Article ID: | iaor20062594 |
Country: | United Kingdom |
Volume: | 14 |
Issue: | 1 |
Start Page Number: | 3 |
End Page Number: | 30 |
Publication Date: | Jan 2003 |
Journal: | IMA Journal of Management Mathematics (Print) |
Authors: | Williams Terry |
Keywords: | history |
This paper looks at the contribution that mathematical modelling has made to project management over the past 50 years, and the contribution it is currently making and can make in the future. Project Management started with well-defined foundations posing precise, well-defined problems. In its growing phase, modellers played an essential role in taking the problems defined by the project-management world and offering solutions, from the original PERT, through resource allocation and levelling procedures, Monte-Carlo simulation models, criticality analyses and so on. Since then, however, while the project management field itself has tried to establish its procedures, keeping to its philosophical stance, much of the mathematical-modelling world has continued along its trajectory, producing ever more complex solutions to ever more complex models, motivated by mathematical impressiveness rather than the need to solve real-world problems.
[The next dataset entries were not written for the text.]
Calculated properties

| Compound | Theory | Remark | Result |
|---|---|---|---|
| Cr-for-W substitution in a freestanding 2H-phase WSe2 monolayer | HSE06 | a hybrid suits the metal reservoir poorly; a lower bound, as the guest's own compounds aren't counted; not checked against measurements | E_f (q = 0, W-rich, μ_Cr = μ(bcc Cr)) 1.17 eV; E_f (q = 0, Se-rich, μ_Cr = μ(bcc Cr)) -0.77 eV |
| Mo_i (intralayer) in free-standing monolayer 2H-MoS2 | HSE06 | the same atoms are lower as another defect; not checked against measurements | E^f[D^0] with bcc Mo as the Mo reservoir 4.43 eV; formation energy at q = 0 under molybdenum-rich conditions 4.43 eV; formation energy at q = 0 under sulfur-rich conditions 7.35 eV |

## La2IrAg (110) in Fm-3m
DFT-PBE results
workfunction: 2.84 eV

## 1T'-TaTe2
r²SCAN+rVV10 results
mass density: 9.04 g/cm³
formation energy with respect to competing phases: -41 meV per atom
atomization energy per atom: 4.88 eV/atom
DOS at E_F: 0.34 per eV per atom
observed: density 9.4 g/cm³

## Cu2ZnO4 in I41/amd
DFT (r2SCAN) results
calculated minimum direct band gap: 0.84 eV

## LiSbO2 in C2/c
hybrid DFT (HSE06) results
calculated minimum direct band gap: 3.00 eV

## TbCo2In in Pmma
DFT (r2SCAN) results
mass density: 8.95 g/cm³
formation energy with respect to competing phases: 15 meV per atom
DOS at E_F: 0.56 per eV per atom

## half-Heusler TiCoSb
hybrid DFT (HSE06) results
calculated VBM–CBM gap: 1.42 eV

## zabuyelite (Li2CO3)
DFT (r2SCAN) results
calculated minimum direct band gap: 5.97 eV
observed: optical gap 7.5 eV (roughly, between 7.1 and 7.6 eV by the onset's assumed shape, at 295 K, by reflection electron energy loss spectroscopy)

## GaAs, doped with 10^19.65 cm⁻³ Be, grown at 700 °C with anion share 0.5
r²SCAN results
log₁₀ of the free-hole density n_h in cm⁻³: 19.65
thermal ionisation energy of the acceptor: 0.0202 eV
chemical potential excess over saturation: -0.400 eV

Calculated properties

## Cd2Be2STe3 [P3m1]
PET-MAD-S 1.6 (machine-learned potential) results
lowest ω_opt(Γ) (< 0 if imaginary): 21.62 cm⁻¹

## Ru4Al3Ge [Pmmm]
r2SCAN results
resistivity ρ at 300 K: 8.2 μΩ cm

## Rb2Li2SiO4 [C2/m]
PBEsol results
enthalpy of formation: -1.89 eV/atom

## Fe3GaGe2 [Cmmm]
HISS results
calculated band-gap energy: 0.00 eV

This paper outlines much of this work, some of which does find its way into project-network software but much of which languishes in journals. However, over the last decade or so, Operational Researchers have begun to build models of projects that are systemic and dynamic and explain many of the behaviours of projects that conventional decomposition models do not; and at the same time, some of the Project Management world has started to realise the limitations of its philosophical stance and started looking to build new theory for modern, complex, dynamic projects. As these two trends come together, it is essential that modellers are at the forefront of building this new theory.